Activity: Go to the line holding "We ran DFT (PBEsol)" in the entries below and write out exactly every line down to and including the line holding "Q: What does PBE give for ZnSc2Se4 (No. 121)?".

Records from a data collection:
- - -
Compound & Symmetry & Functional & Remark & Result \\
\hline
monoclinic PbAg2S3 & Cc, No. 9 & HSE06 hybrid DFT & doubtful: the gap is so narrow that the bands may be crossed or inverted & calculated smallest direct gap 0.203 eV \\
ZnSnSe & P3m1 & GGA-PBEsol & - & compression modulus 58 GPa \\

Calculations on rhombohedral TiIr3O8 (R-3) with PET-MAD-S 1.6 (machine-learned potential) yield a compression modulus of 272 GPa. Calculations on Pb3GeS4 (Amm2) with GGA-PBEsol yield a mean atomic volume of 23.6 A^3/atom. With PET-MAD-S 1.6 (machine-learned potential), we obtain for tetragonal PdGa2 (I4/mcm) an elastic constant C44 of 33.89 GPa, a highest Γ-point phonon frequency of the simulation cell of 253.3 cm⁻¹, a ν_VRH of 0.386, an isotropic aggregate VP of 4.031 km/s, an aggregate shear-wave velocity VS of 1.735 km/s and a θD^el of 230.9 K. Calculations on tetragonal HfNbCu (P4/nmm) (fixed HfMoCu cell) with HSE12 yield a calculated band gap of 0.00 eV. With GGA-PBEsol, we obtain for cubic Sr2CdH6 (Fm-3m) (fixed Ba2CdH6 cell) a lowest ω_opt(Γ) (< 0 if imaginary) of -420.0 cm⁻¹ and a birefringence (ne − no) of 0.000. Calculations on hexagonal BaAuO2 (P6_3/mmc) ([0001]–[11-20] shear strain: +3.38%) with r²SCAN yield an average nearest-neighbor distance of 2.102 Å, a shortest Au–X distance (X in the first shell) of 1.911 Å and a distance from Au to its farthest first-shell neighbor of 1.911 Å. With PBEsol on HSE06 bands + spin-orbit coupling, we obtain for rhombohedral ordered Mg0.75Zn0.25O (R-3m) an orientation-averaged electron mobility at room temperature of 193.6 cm²/Vs, a μe,ab (300 K) of 190.0 cm²/Vs and a c-axis component of the electron mobility tensor at room temperature of 200.7 cm²/Vs. With LDA (VWN), we obtain for tetragonal NbFePtPd (I-4m2) (fixed VFePtPd cell) a net magnetic moment μ of 0.43 μ_B/atom. With GGA-PBEsol, we obtain for cubic HfCu4Au (F-43m) a lowest ω_opt(Γ) (< 0 if imaginary) of 102.6 cm⁻¹, an electron-phonon coupling constant λ of 0.481 and a conduction-electron mean free path at room temperature of 4.254 nm. With B1WC, we obtain for monoclinic Zn2Si2Sb3As (C2) (remark: doubtful: it includes the strain energy of another functional's geometry) a ΔH_mix relative to ZnSiAs2 (I-42d) and ZnSiSb2 (I-42d) of 14.73 meV/atom. Calculations on rhombohedral In3BAsSb3 (R3m) with GGA-PBEsol (remark: without LO-TO splitting) yield a highest-frequency Γ mode without LO–TO splitting of 529 cm⁻¹. With r²SCAN, we obtain for orthorhombic AgInAu2 (Pmm2) a N(E) within ~0.2 eV of EF of 0.317 states/eV per atom and a ⟨vF⟩ of 10.43 10⁵ m/s. With HSE, we obtain for tetragonal CdSc2ZrO (P4/mmm) a formation enthalpy of -1.33 eV per atom. Calculations on monoclinic ScVO4 (P2/c) (at 6 GPa) with GGA-PBEsol yield a lowest ω_opt(Γ) (< 0 if imaginary) of 151.4 cm⁻¹, a mean clamped-ion dielectric constant of 6.812 and a static refractive index n(0) averaged over directions of 2.610. With rSCAN, we obtain for NbAu2 (P6/mmm) (at 12 GPa) a N(E) within ~0.2 eV of EF of 0.274 states/eV per atom and a ⟨vF⟩ of 6.872 10⁵ m/s. Calculations on cubic ordered Mg0.25Cd0.75Te (P-43m) with GGA-PBEsol yield a formation enthalpy of -0.49 eV per atom.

Computed values

Calculations on Ir3Zr3Hf2N in P63/mcm with r²SCAN yield a crystal density of 13.26 g cm⁻³, an E_hull (compound itself excluded from the hull) of 45 meV per atom, an E_coh of 7.36 eV atom⁻¹ and a N(E_F) of 0.79 per eV per atom. With r²SCAN+rVV10, we obtain for PbBaSe2 in R-3m an electron DOS mass of 0.31 m₀, a m*_e along the lightest axis of 0.21 m₀, an electron effective mass in the heaviest direction of 0.81 m₀, a vertical energy gap from the conduction band edge to the next band up of 1.22 eV, a hole DOS mass of 0.60 m₀ and a smallest principal effective mass of holes of 0.53 m₀. With r²SCAN+rVV10, for the best-conducting or the mean polarisation, we obtain for Li6Al5H5 in R-3m (wavelength: 633, thickness: 10) an E_pl of the lowest plasmon mode (best-conducting or average polarization) of 15.24 eV. With PBE, we obtain for Al2PdMg6 in P-62m a crystal density of 2.85 g cm⁻³, an E_hull (compound itself excluded from the hull) of 31 meV per atom, an E_coh of 2.36 eV atom⁻¹ and a N(E_F) of 0.36 per eV per atom.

Simulation summary

Q: What does one-shot HSE06 on r²SCAN+rVV10 orbitals and geometries give for a free-standing (110) film of 6 cation layers cut from tetragonal (P42/nmc) ZrO2 (indexed on a 3.6 × 3.6 × 5.2 Å cell, at +3% biaxial strain, bare, held to its symmetry) (remark: not checked against measurements)?
A: The energy of the equally strained crystal that it was cut from relative to the bulk monoclinic (P21/c) phase without strain is 172.8 meV per cation.

Task: estimate the LDA on r²SCAN+rVV10 geometries result for a free-standing (110) film of 6 cation layers cut from tetragonal (P42/nmc) Hf0.5Zr0.5O2 (indexed on a 3.6 × 3.6 × 5.2 Å cell, Hf and Zr in alternate planes, at -3% biaxial strain, bare) (remark: not checked against measurements).
Answer: energy of the equally strained crystal that it was cut from relative to the bulk monoclinic (P21/c) phase without strain 109.5 meV per cation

DFT results

Cleavage along a (111) plane doped with Zn at Al sites in Al (aluminum) (Fm-3m) (Zn coverage 3.63 atoms nm⁻² or 1 per 4 primitive 1×1 cells, no net cell charge, cleavage through a 2.30 Å interlayer gap) was studied in r2SCAN+rVV10 on r2SCAN geometries (remark: the same calculation in r2SCAN missed its lab check), where its change in the relaxed work of separation per Zn atom (its segregation energy from the crystal to the new surface, negative if it embrittles) equals -0.07 eV and its relative change in the relaxed work of separation (from the pure crystal's) equals -1.8 %.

Simulation summary

Crystal & Space group & Functional & Calculated band gap [eV] \\
\hline
ordered Zn$_{0.2}$Cd$_{0.8}$S$_{0.2}$Se$_{0.8}$ & Imm2 & DD-RSH-CAM & 2.06 \\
Calculated properties

Q: What does DFT (LDA) give for TiSnTe₄ in P3m1 (at the lattice parameters of ZrSnTe₄)?
A: The density of states within about 0.2 eV of the Fermi energy is 0.601 states/eV per atom.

DFT (PBEsol) gives NbPt3 in Pm-3m a lowest optical phonon at the zone centre (negative if imaginary) of 107.3 cm⁻¹.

{"compound": "Ca2AuBi", "space_group": "Fm-3m", "method": "r²SCAN+rVV10", "calculated Eg^dir [eV]": 0.20, "calculated energy gap including spin-orbit interaction [eV]": 0.05}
Calculated properties

HSE06 gives PbVO2H (P4/mmm) (remark: not the ground state) a lowest zone-center optical phonon frequency (negative if imaginary) of -127.6 cm⁻¹.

DFT results

According to DFT (r2SCAN), KPt₄Ge₄ (I422) has a Pt 5d contribution to N(E_F) in states per eV per Pt atom of 0.092, a Ge 4s contribution to N(E_F) in states per eV per Ge atom of 0.010 and a Ge 4p contribution to N(E_F) in states per eV per Ge atom of 0.17. At the r2SCAN+rVV10 level, CrSnTe₃ (R3̄) shows a Cr magnetic moment of 3.06 Bohr magnetons and a Te magnetic moment of -0.15 Bohr magnetons.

We ran HSE06 hybrid DFT on the (110) surface of MnGaB [Cmmm] (11.1 Å film) and found that its magnetic moment per atom is 0.9 Bohr magnetons per atom.
When the (001) surface of FePt2 [I41/amd] (17.2 Å film) is calculated with DFT-LDA, the magnetic moment per atom is 1.2 Bohr magnetons per atom.
We ran DFT-LDA on a (10-10) film of RuZn2Si (about 10 Å thick (on the ordered crystal's own axes), with Fe for the outermost Ru) and found that its magnetic moment per atom is 0.1 Bohr magnetons per atom.
We ran DFT (PBEsol) on a (001)-oriented Gd2SCl4 surface [No. 15] (3.4 Å film) and found that its magnetic moment per atom is 2.0 Bohr magnetons per atom.
We ran r²SCAN+rVV10 on MoRuIrO6 [No. 156] and found that its magnetic moment per atom is 0.2 Bohr magnetons per atom.
We ran HSE06 hybrid DFT on the (100) surface of CoPt4Ni4 [I4/mmm] (7.9 Å film) and found that its magnetic moment per atom is 0.9 Bohr magnetons per atom.
We ran HISS on a (11-20)-oriented film of IrCo2Ni (about 8 Å thick, with Ru for the outermost Co) (remark: doubtful: the run may have ended in a false, metastable or unconverged electronic or spin state) and found that its magnetic moment per atom is 1.4 Bohr magnetons per atom.
When Pd4Ni2Pt3 [No. 42] is calculated with r2SCAN meta-GGA, the magnetic moment per atom is 0.5 Bohr magnetons per atom.
We ran DFT-LDA on CuGeO3 [No. 12] (remark: not the ground state) and found that its magnetic moment per atom is 0.2 Bohr magnetons per atom.
We ran DFT-LDA on the (001) surface of RbFeS2 [C2/c] (9.5 Å film) and found that its magnetic moment per atom is 0.5 Bohr magnetons per atom.
We ran rev-vdW-DF2 on a sheet of tolbachite (CuCl2) [C2/m] (1 layer) and found that its magnetic moment per atom is 0.3 Bohr magnetons per atom.
When a (010)-oriented TiVO4 surface [No. 44] (3.8 Å film) is calculated with HSE06 hybrid DFT (remark: doubtful), the magnetic moment per atom is 0.2 Bohr magnetons per atom.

Rh2CoFe5 (I4/mmm), under biaxial strain of -0.75% in the (001) plane by r2SCAN -> net spin moment 2.33 Bohr magnetons per atom
C14H16Cu2N8S4 (P-1), external pressure of 1.5 GPa by r2SCAN+D3(BJ) -> net spin moment 0.05 Bohr magnetons per atom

Simulation summary

Task: estimate the PBE0 result for ordered Hf0.25Zr0.5Ti0.25O2 (No. 3) (P2 order with 75% unlike pairs) (remark: doubtful: it includes the strain energy of another functional's geometry).
Answer: energy measured from that of the C222 ordering with an unlike-pair fraction of 100% 0.325 meV/atom

Task: estimate the LDA result for wurtzite ZnSe (No. 186) (+2.4% biaxial strain in the (10-10) plane).
Answer: frequency of the lowest Γ-point optical mode (negative values denote imaginary frequencies) 55.75 cm^-1

Q: What does PBE give for ZnSc2Se4 (No. 121)?
A: The directionally averaged hole effective mass (harmonic mean) is 2.070 m_0.

Q: What does revPBE+D3(BJ) give for Mg5ZnO6 (No. 12) (-0.75% biaxial strain in the (010) plane) (remark: doubtful)?
A: The directionally averaged hole effective mass (harmonic mean) is 2.144 m_0.

Q: What does LDA give for ordered Si0.5Sn0.5 (No. 156)?
A: The DOS at EF is 0.196 states/eV per atom.

Task: estimate the rev-vdW-DF2 result for WSiC2 (No. 156) (P3m1 order with 12% unlike pairs) (remark: doubtful: it includes the strain energy of another functional's geometry).
Answer: energy relative to the P63mc ordering -138.2 meV/atom

Task: estimate the PET-OMAD-S (machine-learned potential) result for Sn2Si4C5Ge (No. 6).
Answer: frequency of the lowest Γ-point optical mode (negative values denote imaginary frequencies) 81.04 cm^-1

Task: estimate the LDA result for Bi3Sb (Pm) (remark: doubtful).
Answer: Hill shear modulus 15.26 GPa, Hill-averaged Young's modulus 40.77 GPa, Poisson's ratio from the Hill-averaged bulk and shear moduli 0.336, aggregate compressional wave velocity VP 2.566 km/s, speed of sound (shear waves, polycrystal) 1.276 km/s and Debye temperature from elastic wave velocities 132.7 K

Measurements on PbZrO3 (Pbam) find a volume of 14.25 Å³/atom (300 K, diffraction).
Task: estimate the LDA result for cubic PbZrO3 (No. 221).
Answer: cell volume per atom 14 A^3/atom

Q: What does AM05 give for CoNi3Al4 (Im-3m) (+1% biaxial strain in the (001) plane)?
A: The near-Fermi-level density of states (DOS, window half-width ≈ 0.2 eV) is 0.600 states/eV per atom, the spin polarisation near the Fermi level is -15.44 % and the maximum atom-resolved spin moment is 0.430 μ_B.

Task: estimate the PBEsol result for Cu3InAlO6 (R3m).
Answer: theoretical VBM–CBM gap 0.0 eV

Q: What does PBE+D3 give for RbC8 (P6/mmm) (+2% biaxial strain in the (0001) plane, other dimensions held) (remark: doubtful)?
A: The strain energy Es is 21.10 meV/atom.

First-principles data

Calculations on Al4 Co1 Ni3 in #229 with LDA (remark: doubtful: it includes the strain energy of another functional's geometry) yield an energy of mixing from NiAl and CoAl in the Pm-3m structure of 15.80 meV/atom.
First-principles data

HgS (mercury sulfide) (space group P6_3mc, no. 186), +2.25% biaxial strain in the (0001) plane by r2SCAN meta-GGA -> volume per atom 26.9 Å³/atom; vs experimental value: unstrained HgS (F-43m): volume 25.05 Å³/atom (diffraction)
ordered Ba0.5Sr0.5ZrO3 (space group Amm2, no. 38), +3% shear strain between [010] and [001] by rigid-ion Morse (force field) (remark: doubtful) -> energy relative to the unstrained structure 6.335 meV per atom, shear stress 4.651 GPa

LC-ωPBE-D3(BJ)/SMD//B3LYP-D4 with no outer waters run on aqueous complexation reaction [Ga(C2H3N3)(H2O)5]3+ + C2H3N3 = [Ga(C2H3N3)2(H2O)4]3+ + H2O, ligand, in any protonation state: 1,2,4-triazole (remark: the same calculation in ωB97M-V/SMD missed its lab check; the method's mean absolute error on like measurements is 8.8 log units) finished: binding constant expressed as log10 K at 25 °C = 3.8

AlB2-type MnB2 (space group P6/mmm), Be_Mn defect, sublattice concentration 1/8 by DFT-PBEsol -> mean density of states in a window of roughly ±0.4 eV centred on EF 0.277 states/eV per atom, spin polarization near EF 5.19 %, cell spin magnetic moment 4.332 μ_B, maximum local spin moment 2.381 μ_B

First-principles data

Within PET-MAD-S 1.6 (machine-learned potential), trigonal ScInAg2O4 (space group P-3m1, no. 164) (+1% isotropic strain within the (0001) plane) is found to have a strain energy E_s of 1.900 meV atom⁻¹ and a ⟨σ_∥⟩ (tension positive) of 2.107 GPa.
n = 2 Ruddlesden–Popper Ti2Sr3O7 was studied in DFT-PBE, where its a equals 3.935 Å, its unit-cell edge length c equals 20.47 Å, its mass per unit volume equals 4.931 g/cc, its average nearest-neighbor distance equals 2.126 Å, its shortest O nearest-neighbour distance equals 1.965 Å and its distance from oxygen to the furthest atom in its first coordination sphere equals 2.002 Å. In experiments on it, a = 3.899, c = 20.31 Å (X-ray and neutron powder diffraction).
trigonal SnZnCu2O4 (space group P-3m1, no. 164) (-1.5% isotropic strain within the (0001) plane) was studied in rigid-ion Morse (force field), where its strain energy E_s equals 4.349 meV atom⁻¹ and its ⟨σ_∥⟩ (tension positive) equals -3.631 GPa.
Within DFT-PBEsol, orthorhombic NiPdCoFe (space group Pmmm, no. 47) is found to have a distance from palladium to the furthest atom in its first coordination sphere of 2.573 Å.
Within DFT-PBEsol, tetragonal ZnCs3Cl5 (space group I4/mcm, no. 140) (+1.5% strain along the [100] axis, no transverse cell relaxation) is found to have an average nearest-neighbor distance of 2.788 Å, a shortest Cs nearest-neighbour distance of 3.399 Å and a distance from cesium to the furthest atom in its first coordination sphere of 3.829 Å.
monoclinic InAuI4 (space group C2/m, no. 12) (at a pressure of 4 GPa) was studied in MACE-MPA-0+D3(BJ) (machine-learned potential), where its V/N equals 29.6 A^3/atom.
Within DFT-PBEsol, a 2D sheet of W3Se5S (+0.5% in-plane biaxial strain) (remark: doubtful) is found to have an electron affinity χ of 3.47 eV.
hexagonal SbVP2Cl2 (space group P-6m2, no. 187) was studied in DFT-PBE (remark: doubtful: it includes the strain energy of another functional's geometry), where its formation energy from the elements equals -0.31 eV atom⁻¹.
t-HfO2 (-3.6% biaxial (100) strain at constant perpendicular cell length) was studied in DFT-PBEsol, where its electron effective mass m* equals 0.78 m0.
Ni (space group Fm-3m) was studied in DFT-PBE, where its second-order elastic constant C12 equals 158.7 GPa, its second-order elastic constant C44 equals 129.8 GPa, its largest single-site spin moment (m_max) equals 0.627 μ_B, its isotropic Poisson ratio (VRH) equals 0.295, its polycrystalline P-wave velocity equals 5.996 km/s and its transverse elastic wave velocity in the polycrystal equals 3.235 km/s. Measurements on Ni (Fm-3m) find a C12 of 147 GPa (cubic, single crystal, 298 K), a C44 of 124.2 GPa (single crystal, 300 K), an ordered moment of 0.62 μB (for Ni, neutron scattering), a Poisson's ratio of 0.304 (A1 (fcc)), a longitudinal speed of sound of 5608 m/s, or 5.608 km/s (293 K, unmagnetized, soft) and a transverse speed of sound of 3078 m/s (293 K, unmagnetised, hard).
Within DFT-PBE, rock-salt NbN (remark: doubtful) is found to have an electronic DOS in a window of about ±0.2 eV centered on the Fermi energy of 0.452 states/eV per atom.
Within PBE+rVV10L, monoclinic ZrHfCo4Si4 (space group C2/m, no. 12) (-1.6% isotropic strain within the (001) plane) is found to have an electronic DOS in a window of about ±0.2 eV centered on the Fermi energy of 0.521 states/eV per atom.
We ran PET-OMat-S (machine-learned potential) on tetragonal Li2CdSiSe4 in #82 (ε_biax = +1.2% in the (001) plane) and found that its volume is 25.2 Å³/atom.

{"compound": "CrV2O6", "space_group": "P-1", "method": "r2SCAN+U", "gap slope with pressure [meV/GPa]": -2.6, "calculated gap slope with log volume [eV]": 0.21, "calculated least direct gap slope with log volume [eV]": -0.02, "log moment slope with log volume": 0.13, "hydrostatic bulk modulus [GPa]": 79.5}
{"compound": "Cs3Au3Ga", "space_group": "C2/m", "method": "DFT (r2SCAN)", "nearest neighbours (Au–Ga) [Å]": 2.58, "nearest neighbours (Au–Au) [Å]": 2.91, "nearest neighbours (Cs–Au) [Å]": 3.44}
{"compound": "RbNa2InF6", "space_group": "R3", "method": "DFT (r2SCAN)", "nearest neighbours (In–F) [Å]": 2.09, "nearest neighbours (Na–F) [Å]": 2.21, "nearest neighbours (Rb–F) [Å]": 2.67}
{"compound": "RbTlI2", "space_group": "R-3m", "method": "r2SCAN+rVV10", "electron mass (in the ab plane) [m_e]": 0.35, "electron mass (along c) [m_e]": 1.2}
{"compound": "K2In2B2P4O16(OH)2", "space_group": "P-1", "method": "DFT (r2SCAN)", "electrons per atom (filled shells, H 1s)": 0.3, "band centre from the valence band top (filled shells, H 1s) [eV]": -6.49, "electrons per atom (filled shells, B 2p)": 1.1, "band centre from the valence band top (filled shells, B 2p) [eV]": -6.40, "electrons per atom (filled shells, P 3p)": 1.1, "band centre from the valence band top (filled shells, P 3p) [eV]": -4.99}
{"compound": "EuSeO4", "space_group": "Cmcm", "system": "151Eu Mössbauer spectrum", "method": "DFT (r2SCAN)", "isomer shift against EuF3 (Eu) [mm/s]": -13.8, "quadrupole coupling (Eu) [mm/s]": -25.82, "field gradient Vzz (Eu) [×10²¹ V/m²]": -20.5, "field gradient's asymmetry (Eu)": 0.04}
{"compound": "Ba2Ga3Al6", "space_group": "P-62m", "method": "DFT (r2SCAN)", "nearest neighbours (Al–Al) [Å]": 2.61, "nearest neighbours (Ga–Al) [Å]": 2.62, "nearest neighbours (Ba–Ga) [Å]": 3.39}
{"compound": "GdAuAs2", "space_group": "Pnma", "method": "DFT (r2SCAN)", "sizes of spin moments (with spin-orbit coupling, Gd) [μB]": 7.01}
{"compound": "PtC10N2H8Cl2F2", "space_group": "P-1", "method": "r2SCAN+rVV10", "energy above hull [meV/atom]": 280, "cohesive energy [eV/atom]": 4.92, "density [g/cm³]": 2.68, "formation energy with spin-orbit coupling [eV/atom]": -0.278}
{"compound": "FeScO3", "space_group": "P63/mmc", "method": "hybrid DFT (HSE06)", "sizes of the largest moments within atomic spheres (Fe) [μB]": 3.86, "experiment": "FeScO3 (R3c): ordered moment = 3.71 μB (for Fe, 5 K, neutron powder diffraction)"}
{"compound": "FrAg3S2", "space_group": "P-3m1", "method": "hybrid DFT (HSE06)", "calculated band gap [eV]": 2.91}
{"compound": "Sr3PtAl3Ge2", "space_group": "P-62m", "method": "DFT (r2SCAN)", "wavelength (dip in reflectance) [nm]": 420, "reflectance (dip in reflectance) [%]": 43}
- - -
Completed task:
We ran DFT (PBEsol) on a (001)-oriented Gd2SCl4 surface [No. 15] (3.4 Å film) and found that its magnetic moment per atom is 2.0 Bohr magnetons per atom.
We ran r²SCAN+rVV10 on MoRuIrO6 [No. 156] and found that its magnetic moment per atom is 0.2 Bohr magnetons per atom.
We ran HSE06 hybrid DFT on the (100) surface of CoPt4Ni4 [I4/mmm] (7.9 Å film) and found that its magnetic moment per atom is 0.9 Bohr magnetons per atom.
We ran HISS on a (11-20)-oriented film of IrCo2Ni (about 8 Å thick, with Ru for the outermost Co) (remark: doubtful: the run may have ended in a false, metastable or unconverged electronic or spin state) and found that its magnetic moment per atom is 1.4 Bohr magnetons per atom.
When Pd4Ni2Pt3 [No. 42] is calculated with r2SCAN meta-GGA, the magnetic moment per atom is 0.5 Bohr magnetons per atom.
We ran DFT-LDA on CuGeO3 [No. 12] (remark: not the ground state) and found that its magnetic moment per atom is 0.2 Bohr magnetons per atom.
We ran DFT-LDA on the (001) surface of RbFeS2 [C2/c] (9.5 Å film) and found that its magnetic moment per atom is 0.5 Bohr magnetons per atom.
We ran rev-vdW-DF2 on a sheet of tolbachite (CuCl2) [C2/m] (1 layer) and found that its magnetic moment per atom is 0.3 Bohr magnetons per atom.
When a (010)-oriented TiVO4 surface [No. 44] (3.8 Å film) is calculated with HSE06 hybrid DFT (remark: doubtful), the magnetic moment per atom is 0.2 Bohr magnetons per atom.

Rh2CoFe5 (I4/mmm), under biaxial strain of -0.75% in the (001) plane by r2SCAN -> net spin moment 2.33 Bohr magnetons per atom
C14H16Cu2N8S4 (P-1), external pressure of 1.5 GPa by r2SCAN+D3(BJ) -> net spin moment 0.05 Bohr magnetons per atom

Simulation summary

Task: estimate the PBE0 result for ordered Hf0.25Zr0.5Ti0.25O2 (No. 3) (P2 order with 75% unlike pairs) (remark: doubtful: it includes the strain energy of another functional's geometry).
Answer: energy measured from that of the C222 ordering with an unlike-pair fraction of 100% 0.325 meV/atom

Task: estimate the LDA result for wurtzite ZnSe (No. 186) (+2.4% biaxial strain in the (10-10) plane).
Answer: frequency of the lowest Γ-point optical mode (negative values denote imaginary frequencies) 55.75 cm^-1

Q: What does PBE give for ZnSc2Se4 (No. 121)?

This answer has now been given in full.